## TEXT PROVIDED:
People pay them to be spoon fed crap hot takes.

Mugs game

What do you mean? What I said is the truth. You wana lay off insulting for the sake of it?

I don’t watch twitch, I think for myself.

Do I really need to explain that there are exceptions? :woman_facepalming:t4:

What are you on about? What is meant by your first comment? Stop being vague.

Right, so you insult and ignore the message just BECAUSE it sounds like something a streamer would say. Right, clever. Off you go. I think it’s you who needs to stop watching streamers.

yes but sane devs stay away from that twitter infested neon-color hair swamp called blizzard

You ain’t wrong.

Stop living in reality. Just stop it.

Well good. So it bloody should. As long as the ratio of profits to development ain’t totally tight on the development side then all is good isn’t it.

You’re aware my question is asking ABOUT the growth of the dev team? He doesn’t answer it in full regarding my question, so don’t get ahead of yourself with praying to blizz.

blizzard have more staff if they ever have.

u’re mixing intention and limitation up, Legion proved they can churn out content At a very fast rate. but the slow nature of DF is Deliberate. Over the past 8 years players have said they want a game which dont require them to log in every day. Dont Punish them for playing Alts etc etc.

## TASK:
List, in order, every sentence in the forum comments about Blizzard that ends with a question mark.

## COLLECTED MATERIAL:
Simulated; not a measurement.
{"material": "Ca3Ir4Si4", "space_group": "I-43m (217)", "method": "Plane-wave PAW DFT in our DFT code, on a perfect, fully ordered crystal, which may really be disordered, or stable only at another pressure or temperature. The main method, r²SCAN, relaxed it at 0 K within its space group, and searched its primitive cell for a lower electronic or magnetic state. Its Fermi surface is in r²SCAN, PBEsol, LAK (the meta-GGA of Lebeda, Aschebrock and Kümmel), HSE06 and r²SCAN with spin–orbit coupling, all from that structure and any moments, with no further search. Spin–orbit coupling is left out unless it's named. The interpolated bands were cut into sheets at a row of energies, for a thermal mean at 295 K, and Chambers's formula was summed over the electrons' semiclassical orbits on them, without magnetic breakdown. Except in any section on phonons, the scattering isn't calculated. Every state is assumed to have either the same mean free path λ or the same relaxation time, whose size then cancels from the weak-field Hall coefficient. In r²SCAN with spin–orbit coupling the sheets are the program's coarser ones, since the run with the usual ones failed.", "definitions": "The Hall tensor R is that of E = (R B) × J, and is negative for electrons. Its mean is a third of its trace. The Hall density is 1/|eR|, from that mean, and counts the carriers only for a single round pocket. ρλ is the resistivity times an equal path, and its mean is that of the mean conductivity. The Hall mobility is the size of the mean R over the mean resistivity, so in an anisotropic metal it mixes directions. It's left out where the anisotropy is extreme, or puts it above the mobility for every choice of axes. The ballistic conductance is per area of the named plane. x lies along a, y in the plane of a and b, and z at right angles to both.", "tests": "Our tests, as shares of a Hall tensor's largest component (or of 0.5e-10 m³/C, if that is more), for assumed scattering: in the main method, finer meshes and sheets moved 4,153 metals' tensors at 0 K by a median 0.2%, nine in ten by 1% or less, and the worst by 56%. Coarser sheets, which stand in where the usual ones fail, moved about 60 mostly small cells' at 295 K by a median of under 1% (the larger ones' by under 2%), and by up to 13%, but for 145% in the most anisotropic. In PBEsol, VASP with BoltzTraP2 repeated 128 cells of up to 8 atoms within a median 3% for equal paths and 5% for equal times, though a tenth were over about 20% off, and the worst 74%. The finer settings moved the mean transverse magnetoresistance at 100 T nm by a median 0.3% of itself and up to 10%, and the coarser ones by up to 7%, where it's over 0.001%. HSE06's k-mesh is twice as coarse as the others', and neither it nor the phonons' meshes were tested.", "lab_check": "Our Hall coefficients missed their lab check, which was fixed beforehand for equal paths. In 15 nonmagnetic compounds at room temperature, two of them silicides and none an aluminide, the main method's differed from the measured ones by a median 61%, with one sign wrong, and 5 of 14 elements' signs were wrong too. For equal times the compounds' differed by 56%, with no sign wrong. With the phonons' own scattering they differed by 39%, with no sign wrong, in the 14 that gave a value. Most of the measurements are of films or were read off figures, and three doubtful ones were left out. Other studies of three of our worst misses, which we looked for only afterwards, differ from those used by up to tenfold and lie nearer to ours, so these figures may overstate our errors up to twofold.", "doubts": ["Some of these results are doubtful; see the notes after them."], "with_the_phonons'_scattering": "Its phonons weren't calculated, so its stability is unchecked too.", "Hall_coefficient_at_295_K_for_assumed_scattering_1e-10_m3_C": {"r²SCAN": {"equal_mean_free_paths": -1.27, "equal_relaxation_times": -21.7}, "PBEsol": {"equal_mean_free_paths": -1.9, "equal_relaxation_times": -22.7}, "LAK": {"equal_mean_free_paths": -0.779, "equal_relaxation_times": -21.4}, "HSE06": {"equal_mean_free_paths": 0.207, "equal_relaxation_times": -19.0}, "r²SCAN with spin–orbit coupling": {"equal_mean_free_paths": -1.26, "equal_relaxation_times": -17.3}}, "its_mean_for_equal_paths": {"sign": "The methods disagree on its sign.", "range_across_methods_1e-10_m3_C": 2.11, "as_percent_of_their_mean_size": 190.0, "equal_times_give_the_opposite_sign_in": ["HSE06"]}, "from_that_mean": {"r²SCAN": {"sign": "as of electrons", "Hall_density_1e22_per_cm3": 4.92, "Hall_density_per_atom": 0.915, "Hall_mobility_for_each_nm_of_path_cm2_V_s": 0.38}, "PBEsol": {"sign": "as of electrons", "Hall_density_1e22_per_cm3": 3.28, "Hall_density_per_atom": 0.609, "Hall_mobility_for_each_nm_of_path_cm2_V_s": 0.567}, "LAK": {"sign": "as of electrons", "Hall_density_1e22_per_cm3": 8.02, "Hall_density_per_atom": 1.49, "Hall_mobility_for_each_nm_of_path_cm2_V_s": 0.235}, "r²SCAN with spin–orbit coupling": {"sign": "as of electrons", "Hall_density_1e22_per_cm3": 4.95, "Hall_density_per_atom": 0.92, "Hall_mobility_for_each_nm_of_path_cm2_V_s": 0.355}}, "by_band_in_r²SCAN_for_equal_paths": {"about": "The bands near the Fermi level, upwards in energy, but for those with next to no part. Two that a screw axis sticks together on a face of the zone count as one.", "bands": [{"percent_of_the_conductivity": 0.2, "part_of_the_mean_Hall_coefficient_1e-10_m3_C": 0.457}, {"percent_of_the_conductivity": 56.3, "part_of_the_mean_Hall_coefficient_1e-10_m3_C": 9.96}, {"percent_of_the_conductivity": 43.5, "part_of_the_mean_Hall_coefficient_1e-10_m3_C": -11.7}]}, "magnetoresistance": {"about": "The rise of the resistivity in a field, in % and to no finer than 0.001, for equal paths. It depends only on the field times the path. A mean is over fields and currents along x, y and z. These values have no lab check.", "transverse_mean": {"r²SCAN": {"100 T nm": 2.4, "1000 T nm": 63.0}, "PBEsol": {"100 T nm": 2.4, "1000 T nm": 64.0}, "LAK": {"100 T nm": 2.5, "1000 T nm": 63.0}, "HSE06": {"100 T nm": 2.2, "1000 T nm": 63.0}, "r²SCAN with spin–orbit coupling": {"100 T nm": 2.8, "1000 T nm": 62.0}}, "longitudinal_mean": {"r²SCAN": {"100 T nm": 1.6, "1000 T nm": 32.0}, "PBEsol": {"100 T nm": 1.5, "1000 T nm": 32.0}, "LAK": {"100 T nm": 1.7, "1000 T nm": 33.0}, "HSE06": {"100 T nm": 1.5, "1000 T nm": 28.0}, "r²SCAN with spin–orbit coupling": {"100 T nm": 1.7, "1000 T nm": 28.0}}}, "Fermi_surface": {"r²SCAN": {"rho_lambda_1e-16_ohm_m2": 33.3, "mean_speed_1e5_m_s": 3.26, "ballistic_conductance_1e15_S_m2": {"(001)": 0.217, "(110)": 0.223, "(111)": 0.23}}, "PBEsol": {"rho_lambda_1e-16_ohm_m2": 33.6, "mean_speed_1e5_m_s": 3.08, "ballistic_conductance_1e15_S_m2": {"(001)": 0.216, "(110)": 0.221, "(111)": 0.228}}, "LAK": {"rho_lambda_1e-16_ohm_m2": 33.2, "mean_speed_1e5_m_s": 3.27, "ballistic_conductance_1e15_S_m2": {"(001)": 0.219, "(110)": 0.225, "(111)": 0.231}}, "HSE06": {"rho_lambda_1e-16_ohm_m2": 30.9, "mean_speed_1e5_m_s": 3.5, "ballistic_conductance_1e15_S_m2": {"(001)": 0.233, "(110)": 0.242, "(111)": 0.247}}, "r²SCAN with spin–orbit coupling": {"rho_lambda_1e-16_ohm_m2": 35.5, "mean_speed_1e5_m_s": 2.91, "ballistic_conductance_1e15_S_m2": {"(001)": 0.205, "(110)": 0.212, "(111)": 0.214}}}, "at_0_K": {"Hall_coefficient_1e-10_m3_C": {"r²SCAN": {"equal_mean_free_paths": 6.57, "equal_relaxation_times": -22.2}}, "largest_change_of_a_component_with_finer_meshes_and_sheets_in_r²SCAN": {"equal_mean_free_paths": {"1e-10_m3_C": 0.023, "percent_of_the_largest_component": 0.4}, "equal_relaxation_times": {"1e-10_m3_C": 0.025, "percent_of_the_largest_component": 0.1}}}, "copper_calculated_likewise": {"Hall_coefficient_at_295_K_1e-10_m3_C": {"with_the_phonons'_scattering": {"r²SCAN": -0.399, "PBEsol": -0.389, "RPBE": -0.477}, "equal_mean_free_paths": {"r²SCAN": -0.357, "PBEsol": -0.358, "LAK": -0.35, "HSE06": -0.375}, "equal_relaxation_times": {"r²SCAN": -0.452, "PBEsol": -0.453, "LAK": -0.444, "HSE06": -0.472}}, "transverse_magnetoresistance_at_100_T_nm_percent": {"r²SCAN": 0.027, "PBEsol": 0.027, "LAK": 0.027, "HSE06": 0.028}}, "structure_in_r²SCAN": {"conventional_cell": {"lengths_A": [7.422, 7.422, 7.422], "angles_deg": [90.0, 90.0, 90.0]}, "primitive_vectors_A": [[-3.711, 3.711, 3.711], [3.711, -3.711, 3.711], [3.711, 3.711, -3.711]], "fractional_sites": [["Ca", 0.0, 0.5, 0.5], ["Ca", 0.5, 0.0, 0.5], ["Ca", 0.5, 0.5, 0.0], ["Ir", 0.2777, 0.2777, 0.2777], ["Ir", 0.0, 0.0, 0.7223], ["Ir", 0.0, 0.7223, 0.0], ["Ir", 0.7223, 0.0, 0.0], ["Si", 0.6331, 0.6331, 0.6331], ["Si", 0.0, 0.0, 0.3669], ["Si", 0.0, 0.3669, 0.0], ["Si", 0.3669, 0.0, 0.0]]}, "notes_on_the_results": {"doubts": ["In HSE06 the program warned of a possible lower state, with a gap or unpaired spins, though true metals can get that warning too. None was searched for.", "In r²SCAN its bands' parts of the mean Hall coefficient for equal paths nearly cancel, so unequal scattering could change even its sign."]}, "run_times": ["r²SCAN relaxation of the crystal, with a search for lower electronic states, in our DFT code (11 atoms): 161 s on 32 vCPUs (AMD EPYC 9755).", "r²SCAN Fermi sheets at 295 K, with their orbits in a magnetic field, in our DFT code (11 atoms): 208 s on 16 vCPUs (Intel Xeon).", "r²SCAN Fermi sheets at 0 K, with their orbits in a magnetic field, in our DFT code, 2 runs (11 atoms): 55 to 95 s each on 16 vCPUs (Intel Xeon).", "PBEsol Fermi sheets at 295 K, with their orbits in a magnetic field, in our DFT code (11 atoms): 126 s on 16 vCPUs (Intel Xeon).", "LAK Fermi sheets at 295 K, with their orbits in a magnetic field, in our DFT code (11 atoms): 196 s on 16 vCPUs (Intel Xeon).", "HSE06 Fermi sheets at 295 K, with their orbits in a magnetic field, in our DFT code (11 atoms): 169 s on 16 vCPUs (Intel Xeon).", "r²SCAN with spin–orbit coupling Fermi sheets at 295 K, with their orbits in a magnetic field, in our DFT code, 2 runs (11 atoms): 172 to 227 s each on 16 vCPUs (Intel Xeon)."]}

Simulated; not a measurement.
{"step": "Ir(acac)3* → Ir(CH3C(O)CC(CH3)O)(acac)2* + H*", "abbreviations": {"acac": "acetylacetonate, C5H7O2"}, "face": "Ir(111)", "about": "Part of a network of reactions for the thermal atomic layer deposition of Ir on itself. The slab was cut from the crystal at rev-vdW-DF2's lattice (a = 3.859 Å), and is 11.1 Å thick, with its lowest 67% of atoms held. In rev-vdW-DF2's tests of this slab with Cl, CO and an adatom, a finer k-mesh than the energies' moved an energy of adsorption by up to 0.02 eV (1.0%), a wider cell (where the site was the same) by 0.05 eV (2.3%), and more held layers by 0.06 eV (2.9%), where the percentages are of those energies' mean size.", "method": "Plane-wave PAW DFT in our DFT code. rev-vdW-DF2 made the structures and vibrations, from starts that learned potentials proposed, and r²SCAN+rVV10, optB88-vdW and RPBE are single points on those structures. optB88-vdW is close kin to rev-vdW-DF2, so their agreement shows little, and RPBE has no dispersion, so it binds large fragments too weakly. A star marks what is adsorbed. Each fragment is alone in its cell on a clean face, where a film that grows is crowded and rough. Energies are electronic, with no zero-point energy unless they say so. The slab is Ir150, with its lowest 100 atoms held, in a cell of 1.61 nm² by 32.5 Å, with a dipole correction. Its k-mesh is 2×2 shifted for structures and 3×3 shifted for energies, which are extrapolated from a Gaussian smearing of 0.2 eV. Each energy had a search for lower electronic states. rev-vdW-DF2's also tested for a magnet, and the other methods have spin only where it found one. Reactants and products are each at their lowest found, and apart, from runs that aren't among those timed here. For a metal complex that any cycle doses, a whole silane, H2, O2, O3 and N2O, that is only among the forms in which it lands from the gas. Free molecules and solids were relaxed in rev-vdW-DF2 too, in cells and meshes of their own, and each method has one cutoff for them and the slab. Atoms count as bonded within 1.22 times the sum of their covalent radii plus 0.1 Å, and hollows of different stacking aren't told apart.", "search": "The learned potential PET-MAD began 18 scans and 40 guesses with the bonds half made, and refined the lowest, which it also tried at 24 other places. Another learned potential climbed from 32 copies of the lowest tops. DFT tried 2 of the lowest paths, and a lower one may exist. Moves between sites and conformers are taken to be faster than the step. One calculator jumped between all these structures, which is the likely cause of any warning on its trajectory's energy.", "known_errors": ["Against 15 barriers of small molecules on Ru, Rh, Ir and NiAl, derived from measurements (three are those of functionals that match molecular beams, one of them RPBE), the mean absolute error was 0.41 eV (46% of the mean size) in rev-vdW-DF2, 0.50 (55%) in r²SCAN+rVV10, 0.35 (39%) in optB88-vdW and 0.16 (18%) in RPBE. On average rev-vdW-DF2 put the 7 from the gas 0.56 eV (77%) too low, the 5 splittings on the surface 0.29 eV (31%) too low and the 3 recombinations 0.28 eV (22%) too high. In rev-vdW-DF2, 29 differences between them of over 0.2 eV (0.87 on average) were 58% off, and 86% had the right sign. So rev-vdW-DF2 missed our pass mark (0.2 eV and 25%, with differences under 50% off and 85% right in sign). RPBE met it. Trends between faces are barely tested. No measured case had a halogen, a precursor or a large ligand, or was on Mo or a silicide.", "In all 26 whole reactions that were checked against tabulated enthalpies (of metal halides, carbonyls and RuO₄), all four methods put the way from the gaseous precursor to the film too far uphill, by a mean 1.6 to 1.9 eV a molecule (47% to 57% of the mean size). Their spread doesn't show this error, and how it's shared among the steps is unknown.", "A random 162 steps were searched again on PET-MAD alone, about three times as hard and from another seed. In rev-vdW-DF2 its top was over 0.1 eV lower (about 14% of a typical barrier) in 24, and that much higher in 11. Only 10 of the lower ones were converged saddles that lead to the products, and those were at most 0.5 eV lower.", "As a test of the program alone, VASP made r²SCAN+rVV10 single points on the same structures for 83 steps of smaller fragments without spin. Its barriers differed from our DFT code's by a mean 0.003 eV (0.5% of their mean size), and by at most 0.01."], "outcome": "The top is a saddle that was converged on DFT's forces, with a negative curvature along its mode. DFT relaxations from its two sides gave the structures before and after it.", "top_above_the_reactants_eV": {"rev-vdW-DF2": 0.5, "r²SCAN+rVV10": 0.5, "optB88-vdW": 0.57, "RPBE": 0.55, "range": "0.07 eV, 13% of their mean size (0.07 eV without RPBE)"}, "top_above_the_free_molecule_eV": {"rev-vdW-DF2": -1.72, "r²SCAN+rVV10": -2.56, "optB88-vdW": -1.65, "RPBE": 2.08, "range": "4.64 eV, 232% of their mean size (0.91 eV without RPBE)", "signs": "differ"}, "reaction_energy_eV": {"rev-vdW-DF2": -0.91, "r²SCAN+rVV10": -1.14, "optB88-vdW": -0.9, "RPBE": 0.07, "range": "1.21 eV, 160% of their mean size (0.24 eV without RPBE)", "signs": "differ"}, "rates": {"about": "By transition-state theory, at kT/h over the highest in free energy of the top and the two sides, with no tunnelling, diffusion or count of equivalent paths. Where two fragments meet, a constant is per site, and is to be multiplied by both coverages. The adsorbate's atoms vibrate harmonically on a rigid slab, with imaginary modes and those under 50 cm⁻¹ raised to that, which understates the entropy of what is loosely bound.", "°C": [200, 300, 400], "forward": {"rev-vdW-DF2_zero_point_change_to_the_top_eV": -0.17, "rev-vdW-DF2_prefactor_over_the_top_at_300_°C_per_s": "1.4e+13", "log10_rate_constant_per_s": {"rev-vdW-DF2": [9.5, 10.2, 10.7], "r²SCAN+rVV10": [9.6, 10.3, 10.8], "optB88-vdW": [8.8, 9.6, 10.2], "RPBE": [9.0, 9.8, 10.4], "range": [0.8, 0.7, 0.6], "range_without_RPBE": [0.8, 0.7, 0.6]}}, "backward": {"rev-vdW-DF2_zero_point_change_to_the_top_eV": -0.03, "rev-vdW-DF2_prefactor_over_the_top_at_300_°C_per_s": "2.0e+13", "log10_rate_constant_per_s": {"rev-vdW-DF2": [-1.4, 1.2, 3.0], "r²SCAN+rVV10": [-3.8, -0.8, 1.3], "optB88-vdW": [-2.1, 0.6, 2.5], "RPBE": [8.5, 9.3, 9.9], "range": [12.3, 10.1, 8.6], "range_without_RPBE": [2.4, 2.0, 1.7]}}, "from_the_gas": {"about": "Of an ideal gas that is trapped at every collision, and then either leaves or takes this step, on 15 sites a nm².", "collisions_per_site_and_s_at_10_Pa": [3600.0, 3300.0, 3100.0], "log10_chance_per_collision": {"rev-vdW-DF2": [0.0, 0.0, 0.0], "r²SCAN+rVV10": [0.0, 0.0, 0.0], "optB88-vdW": [0.0, 0.0, 0.0], "RPBE": [-29.7, -26.2, -23.6], "range": [29.7, 26.2, 23.6], "range_without_RPBE": [0.0, 0.0, 0.0]}}}, "in_rev-vdW-DF2": {"apart": {"Ir(acac)3*": "C to 1 Ir (×4); O to 1 Ir (×2)", "Ir(CH3C(O)CC(CH3)O)(acac)2*": "Ir to 1 Ir; O to 1 Ir (×4); C to 1 Ir (×4)", "H*": "H to 1 Ir"}, "along_the_path": {"before": {"eV_against_the_top_on_the_structures_mesh": -0.53, "parting_C8–H9_Å": 1.11, "bonded": "C to 1 Ir (×4); O to 1 Ir (×2)"}, "top": {"eV_against_the_top_on_the_structures_mesh": 0.0, "parting_C8–H9_Å": 1.54, "bonded": "C to 2 Ir; H to 1 Ir; C to 1 Ir (×3); O to 1 Ir (×2)"}, "after": {"eV_against_the_top_on_the_structures_mesh": -0.48, "parting_C8–H9_Å": 2.53, "bonded": "C to 2 Ir; H to 1 Ir; C to 1 Ir (×3); O to 1 Ir (×2)"}}, "at_the_top": {"bonds_to_the_slab_Å": {"C8–Ir(s)": [2.09, 2.3], "H9–Ir(s)": [1.67], "C10–Ir(s)": [2.1], "O15–Ir(s)": [2.15], "C36–Ir(s)": [2.19], "C38–Ir(s)": [2.19], "O43–Ir(s)": [2.08]}, "own_bonds_Å": {"C2–C6": 1.49, "Ir1–O7": 2.02, "C6–O7": 1.27, "C6–C8": 1.47, "C8–C10": 1.52, "C10–C11": 1.52, "Ir1–O15": 2.06, "C10–O15": 1.46, "C16–C20": 1.5, "Ir1–O21": 2.0, "C20–O21": 1.29, "C20–C22": 1.4, "C22–C24": 1.4, "C24–C25": 1.5, "Ir1–O29": 2.01, "C24–O29": 1.28, "C30–C34": 1.5, "Ir1–O35": 2.0, "C34–O35": 1.27, "C34–C36": 1.45, "C36–C38": 1.5, "C38–C39": 1.52, "Ir1–O43": 2.11, "C38–O43": 1.45}, "bader_charge_e": -0.5, "bader_charges_e": {"Ir1": 1.56, "C2": -0.0, "C6": 0.78, "O7": -1.05, "C8": -0.21, "C10": 0.35, "C11": 0.03, "O15": -0.92, "C16": 0.03, "C20": 0.72, "O21": -1.04, "C22": -0.05, "C24": 0.73, "C25": 0.02, "O29": -1.05, "C30": 0.01, "C34": 0.77, "O35": -1.06, "C36": -0.11, "C38": 0.35, "C39": 0.03, "O43": -0.93}, "work_function_eV": {"clean": 5.75, "with_it": 3.87}, "d_band_centre_of_the_bonded_atoms_when_clean_eV": -2.13, "largest_move_of_a_slab_atom_Å": 0.22, "wavenumbers_cm-1": "846i 27 50 53 61 75 80 82 84 88 95 112 122 147 159 169 186 198 202 205 217 225 225 235 243 254 271 277 284 289 292 310 322 329 345 394 406 427 440 464 466 473 504 523 534 539 599 610 626 631 640 643 650 686 694 704 749 754 774 816 842 912 925 929 944 952 966 985 987 1004 1006 1014 1016 1017 1018 1019 1050 1052 1115 1142 1184 1187 1241 1266 1320 1337 1338 1340 1347 1350 1352 1353 1397 1397 1397 1408 1411 1413 1414 1416 1417 1425 1430 1446 1453 1499 1520 1531 1891 2742 2853 2921 2931 2938 2953 2955 2974 2986 3002 3006 3014 3014 3023 3024 3028 3048 3054 3055 3110", "structure_Å": "Ir1 0.00 0.00 3.42; C2 -0.87 4.22 3.14; H3 -1.50 4.57 2.30; H4 -0.11 5.00 3.29; H5 -1.51 4.09 4.02; C6 -0.23 2.91 2.80; O7 -0.65 1.91 3.47; C8 0.82 2.78 1.78; H9 1.48 4.17 1.87; C10 1.98 1.81 1.97; C11 3.00 2.16 3.04; H12 2.51 2.26 4.02; H13 3.76 1.38 3.10; H14 3.49 3.11 2.78; O15 1.51 0.43 2.08; C16 2.30 0.89 6.91; H17 2.11 0.72 7.98; H18 3.18 0.32 6.58; H19 2.52 1.96 6.76; C20 1.11 0.51 6.07; O21 1.36 0.51 4.80; C22 -0.12 0.22 6.67; H23 -0.16 0.30 7.76; C24 -1.30 -0.17 6.03; C25 -2.55 -0.44 6.83; H26 -3.41 0.02 6.35; H27 -2.73 -1.53 6.86; H28 -2.46 -0.08 7.86; O29 -1.45 -0.35 4.77; C30 1.25 -4.10 3.33; H31 2.32 -3.87 3.29; H32 1.00 -4.40 4.37; H33 1.03 -4.94 2.66; C34 0.43 -2.89 3.00; O35 0.79 -1.83 3.59; C36 -0.73 -3.03 2.13; H37 -1.08 -4.07 2.20; C38 -1.90 -2.09 2.10; C39 -2.98 -2.33 3.14; H40 -2.55 -2.27 4.16; H41 -3.78 -1.58 3.05; H42 -3.41 -3.33 2.99; O43 -1.46 -0.70 2.08; Ir(s) -0.06 2.09 0.01; Ir(s) 1.37 4.38 0.22; Ir(s) 2.76 2.00 0.03; Ir(s) 1.39 -0.31 0.07; Ir(s) 0.04 -2.75 0.09; Ir(s) -2.70 -2.61 0.14; Ir(s) -1.37 -0.28 0.04"}}, "notes": ["Ir(acac)3* is taken as it lands from the gas, with no full bond from its Ir to the slab. A form with one may be much lower, and may be the one in which it lands on another face.", "Whatever has over nine atoms other than H is in a wider cell than the rest. Each energy is taken against its own cell's clean slab.", "In RPBE the reactant lies above the free molecule at this structure, so that method's rates here mean little."], "run_times": ["a search for a fragment's poses with the learned potential PET-MAD (193 atoms): 1,381 s on 16 vCPUs (AMD EPYC).", "a search for a step's saddles with the learned potential PET-MAD (193 atoms): 2,074 s on 16 vCPUs (AMD EPYC).", "rev-vdW-DF2 search for a saddle and its ends in our DFT code, with the learned potential PET-MAD choosing the steps (193 atoms): 2,827 s on 16 vCPUs (AMD EPYC).", "rev-vdW-DF2 relaxation of a slab in our DFT code (150 atoms): 177 s on 16 vCPUs (AMD EPYC).", "a run of our DFT code that needed more memory, 2 runs (150 to 193 atoms): 257 to 287 s each on 16 vCPUs (AMD EPYC).", "rev-vdW-DF2 single point on a slab in our DFT code, with a search for lower electronic states, 2 runs (150 to 193 atoms): 979 to 1,031 s each on 32 vCPUs (AMD EPYC).", "r²SCAN+rVV10 single point on a slab in our DFT code, with a search for lower electronic states, 2 runs (150 to 193 atoms): 796 to 1,012 s each on 16 vCPUs (AMD EPYC).", "optB88-vdW single point on a slab in our DFT code, with a search for lower electronic states, 2 runs (150 to 193 atoms): 234 to 317 s each on 16 vCPUs (AMD EPYC).", "RPBE single point on a slab in our DFT code, with a search for lower electronic states, 2 runs (150 to 193 atoms): 158 to 323 s each on 16 vCPUs (AMD EPYC).", "rev-vdW-DF2 single point on a slab in our DFT code, with a search for lower electronic states (150 atoms): 92 s on 16 vCPUs (AMD EPYC).", "searches for saddles and their ends with a learned potential, and not DFT (193 atoms): 29 s on one shared H100.", "rev-vdW-DF2 force constants of an adsorbate by finite differences in our DFT code, 8 runs (193 atoms): 1,702 to 4,391 s each on 16 vCPUs (AMD EPYC, Intel Xeon)."]}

## RESULT FOR THIS TASK:
- What do you mean?
- You wana lay off insulting for the sake of it?
- Do I really need to explain that there are exceptions?
- What are you on about?
- What is meant by your first comment?
- You’re aware my question is asking ABOUT the growth of the dev team?